Mazda Altima-izes the Six

About.com Rating 4.5 Star Rating


2009 Mazda6i Sport left-front view

2009 Mazda 6i Sport

Photo © Aaron Gold

What do the Guide Rating stars mean?

The Mazda6 has always been the automotive equivalent of a hole-in-the-wall restaurant: Small and cramped, lousy location, but the food is out of this freakin' world. Now, imagine that the guy who owns the place has decided to improve. He's built an addition, painted the walls, hired a couple more waitresses -- younger, prettier, and not so surly -- and cleaned the place up a bit. That what Mazda has done with the 2009 Mazda6. The ambiance is better, but is the food still any good? Read on. Price range $19,220 - $33,903, EPA fuel economy estimates 17-21 city, 25-30 highway.

First Glance: Super size me!

Larger photos: 6i Sport front -- 6s Grand Touring front -- rear

The Mazda6 has always been popular among people who love to drive, but it fell down on many of the aspects most important to mid-size buyers: Back seat room, trunk space, engine power, and (by Mazda's own rather candid admission) build quality. Normally, having a niche product is a good thing -- but with almost 3 million Americans buying mid-size sedans in 2007, and only a small fraction of them taking home a Mazda6, Mazda decided it was time to get a bigger slice of the pie chart.

Mazda's formula was simple: Copy Nissan. Back in 2001, the Nissan Altima was a smallish four-cylinder sedan sized somewhere between a compact and a Camry. In 2002, Nissan introduced a bigger Altima, exclusive to the North American market, with options including a muscle-car V6 engine. Sales exploded, and the invincible duo (Toyota Camry and Honda Accord) became the invincible trio.

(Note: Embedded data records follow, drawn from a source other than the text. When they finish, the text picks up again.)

Relaxed structures from a DFT study of Al(CH3) adsorbed on Ni(111)

They can include metastable forms and reference structures, such as a clean host or a free molecule. Learned potentials proposed many of the starting structures, and made any amorphous part.

A slab (AlCH3Ni64, net moment 38.5 μB), relaxed in rev-vdW-DF2 with the first 32 atoms held:
69
Lattice="9.8909 0 0 -4.9455 8.5658 0 0 0 22.5" pbc="T T F"
Ni 0 0 6
Ni 2.473 0 6
Ni 4.946 0 6
Ni 7.418 0 6
Ni -1.236 2.141 6
Ni 1.236 2.141 6
Ni 3.709 2.141 6
Ni 6.182 2.141 6
Ni -2.473 4.283 6
Ni 0 4.283 6
Ni 2.473 4.283 6
Ni 4.946 4.283 6
Ni -3.709 6.424 6
Ni -1.236 6.424 6
Ni 1.236 6.424 6
Ni 3.709 6.424 6
Ni 0 1.428 8.019
Ni 2.473 1.428 8.019
Ni 4.946 1.428 8.019
Ni 7.418 1.428 8.019
Ni -1.236 3.569 8.019
Ni 1.236 3.569 8.019
Ni 3.709 3.569 8.019
Ni 6.182 3.569 8.019
Ni -2.473 5.71 8.019
Ni 0 5.71 8.019
Ni 2.473 5.71 8.019
Ni 4.946 5.71 8.019
Ni -3.709 7.852 8.019
Ni -1.236 7.852 8.019
Ni 1.236 7.852 8.019
Ni 3.709 7.852 8.019
Ni 1.245 0.709 10.029
Ni 3.711 0.709 10.029
Ni 6.185 0.712 10.034
Ni 8.662 0.712 10.035
Ni 0.004 2.857 10.029
Ni 2.477 2.853 10.019
Ni 4.951 2.856 10.029
Ni 7.423 2.852 10.036
Ni -1.229 4.993 10.042
Ni 1.237 4.993 10.029
Ni 3.717 4.992 10.029
Ni 6.184 4.993 10.043
Ni -2.468 7.139 10.043
Ni 0.005 7.135 10.036
Ni 2.478 7.133 10.035
Ni 4.95 7.136 10.037
Ni 2.477 0.002 12.05
Ni -1.233 2.139 12.034
Ni 1.22 2.125 12.029
Ni 3.736 2.126 12.03
Ni 6.188 2.138 12.034
Ni -2.468 4.28 12.037
Ni 0.009 4.278 12.048
Ni 2.478 4.306 12.029
Ni 4.946 4.278 12.05
Ni -3.705 6.422 12.038
Ni -1.232 6.422 12.037
Ni 1.24 6.422 12.034
Ni 3.715 6.422 12.035
Ni -4.941 8.562 12.035
Ni 0.006 8.562 12.034
Ni 2.478 8.563 12.031
Al 2.476 2.853 13.896
C 2.471 2.855 15.848
H 2.656 1.842 16.236
H 1.499 3.202 16.23
H 3.255 3.524 16.233

A slab (AlCH3Ni64, net moment 38.5 μB), relaxed in rev-vdW-DF2 with the first 32 atoms held:
69
Lattice="9.8909 0 0 -4.9455 8.5658 0 0 0 22.5" pbc="T T F"
Ni 0 0 6
Ni 2.473 0 6
Ni 4.946 0 6
Ni 7.418 0 6
Ni -1.236 2.141 6
Ni 1.236 2.141 6
Ni 3.709 2.141 6
Ni 6.182 2.141 6
Ni -2.473 4.283 6
Ni 0 4.283 6
Ni 2.473 4.283 6
Ni 4.946 4.283 6
Ni -3.709 6.424 6
Ni -1.236 6.424 6
Ni 1.236 6.424 6
Ni 3.709 6.424 6
Ni 0 1.428 8.019
Ni 2.473 1.428 8.019
Ni 4.946 1.428 8.019
Ni 7.418 1.428 8.019
Ni -1.236 3.569 8.019
Ni 1.236 3.569 8.019
Ni 3.709 3.569 8.019
Ni 6.182 3.569 8.019
Ni -2.473 5.71 8.019
Ni 0 5.71 8.019
Ni 2.473 5.71 8.019
Ni 4.946 5.71 8.019
Ni -3.709 7.852 8.019
Ni -1.236 7.852 8.019
Ni 1.236 7.852 8.019
Ni 3.709 7.852 8.019
Ni 1.242 0.711 10.036
Ni 3.713 0.715 10.029
Ni 6.186 0.711 10.019
Ni 8.66 0.715 10.029
Ni 0.002 2.851 10.043
Ni 2.48 2.851 10.042
Ni 4.946 2.851 10.029
Ni 7.426 2.85 10.03
Ni -1.232 4.994 10.037
Ni 1.241 4.997 10.043
Ni 3.714 4.994 10.036
Ni 6.187 4.991 10.035
Ni -2.465 7.137 10.035
Ni 0.008 7.133 10.029
Ni 2.475 7.133 10.029
Ni 4.949 7.136 10.034
Ni 1.241 2.138 12.037
Ni 3.718 2.136 12.049
Ni 8.656 2.136 12.05
Ni 6.187 2.163 12.03
Ni -2.467 4.28 12.035
Ni 0.005 4.28 12.038
Ni 2.478 4.28 12.037
Ni 4.949 4.28 12.034
Ni -3.704 6.421 12.031
Ni -1.231 6.42 12.035
Ni 1.241 6.426 12.05
Ni 3.715 6.42 12.034
Ni -0.017 8.549 12.029
Ni -4.939 8.562 12.034
Ni -2.469 8.563 12.034
Ni 2.5 8.55 12.029
Al 6.185 0.708 13.897
C 6.185 0.699 15.849
H 5.278 1.187 16.236
H 7.062 1.238 16.237
H 1.268 8.233 16.229

A slab (AlCH3Ni64, net moment 38.6 μB), relaxed in rev-vdW-DF2 with the first 32 atoms held:
69
Lattice="9.8909 0 0 -4.9455 8.5658 0 0 0 22.5" pbc="T T F"
Ni 0 0 6
Ni 2.473 0 6
Ni 4.946 0 6
Ni 7.418 0 6
Ni -1.236 2.141 6
Ni 1.236 2.141 6
Ni 3.709 2.141 6
Ni 6.182 2.141 6
Ni -2.473 4.283 6
Ni 0 4.283 6
Ni 2.473 4.283 6
Ni 4.946 4.283 6
Ni -3.709 6.424 6
Ni -1.236 6.424 6
Ni 1.236 6.424 6
Ni 3.709 6.424 6
Ni 0 1.428 8.019
Ni 2.473 1.428 8.019
Ni 4.946 1.428 8.019
Ni 7.418 1.428 8.019
Ni -1.236 3.569 8.019
Ni 1.236 3.569 8.019
Ni 3.709 3.569 8.019
Ni 6.182 3.569 8.019
Ni -2.473 5.71 8.019
Ni 0 5.71 8.019
Ni 2.473 5.71 8.019
Ni 4.946 5.71 8.019
Ni -3.709 7.852 8.019
Ni -1.236 7.852 8.019
Ni 1.236 7.852 8.019
Ni 3.709 7.852 8.019
Ni 1.245 0.713 10.024
Ni 3.714 0.709 10.037
Ni 6.183 0.713 10.024
Ni 8.659 0.711 10.025
Ni 0.003 2.849 10.04
Ni 7.426 2.849 10.039
Ni 2.476 2.853 10.038
Ni 4.952 2.853 10.037
Ni -1.231 4.994 10.035
Ni 1.243 4.997 10.04
Ni 3.714 4.99 10.025
Ni 6.187 4.997 10.039
Ni -2.47 7.134 10.039
Ni 0.009 7.134 10.039
Ni 2.478 7.135 10.025
Ni 4.951 7.135 10.025
Ni 0.023 0.007 12.032
Ni 4.951 -0.001 12.034
Ni 7.407 0.006 12.031
Ni 1.243 2.137 12.035
Ni 3.714 2.139 12.035
Ni 6.185 2.137 12.034
Ni -2.467 4.28 12.034
Ni 0.006 4.28 12.034
Ni 2.48 4.279 12.035
Ni 4.949 4.279 12.034
Ni -1.231 6.421 12.034
Ni 3.715 6.401 12.033
Ni -2.467 8.564 12.034
Ni -1.231 2.132 12.053
Ni -3.709 6.424 12.052
Ni 1.247 6.424 12.053
Al 3.716 7.849 13.904
C 3.717 7.845 15.857
H 8.655 0.309 16.242
H 2.829 7.322 16.242
H 4.615 7.336 16.239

The 2009 Mazda6 follows the same pattern. While the previous Six was the same as the car sold in Europe, the new Six is exclusive to the US, Canada and Mexico. Everything is bigger -- length, width, cabin and trunk volume, engine sizes, even the car's commitment to safety. The new Six casts a shadow larger than the Camry and Altima and just a shade smaller than the Accord. Viewed from the front (link goes to photo), there's a distinct family resemblance to Mazda's RX-8 sports car, while the teardrop-like profile reminds me of Nissan's Maxima (as well as Mazda's MX-6 from the 90s -- anyone remember that one? Man, what a beautiful car.)

In the Driver's Seat: More of the same, and that's a good thing

2009 Mazda6 S Grand Touring dash

Dash from the top-of-the-line Mazda6 S Grand Touring

Photo © Aaron Gold

Larger interior photos: Sport - Touring - Grand Touring

Inside, the new Mazda6 bears a close resemblance to the old Mazda6, which is mostly a good thing. The black dash is a bit dreary, but it doesn't reflect in the windshield like some lighter-color dashboards do. Seats can be covered in cloth, leather, or -- my favorite -- a cloth-and-leather combo that features cloth on the bits that touch your thighs and back, so you won't sear your skin on hot days. The back seat is on par with the Camry and Altima, though it doesn't offer the stretch-out space of the Accord. But the biggest improvement is the trunk. Packing the old Six for a trip was a challenge, but the 2009 Mazda6's trunk is a huge 16.6 cubic feet -- plus it has non-intrusive hinges that won't squash your stuff when you close the lid.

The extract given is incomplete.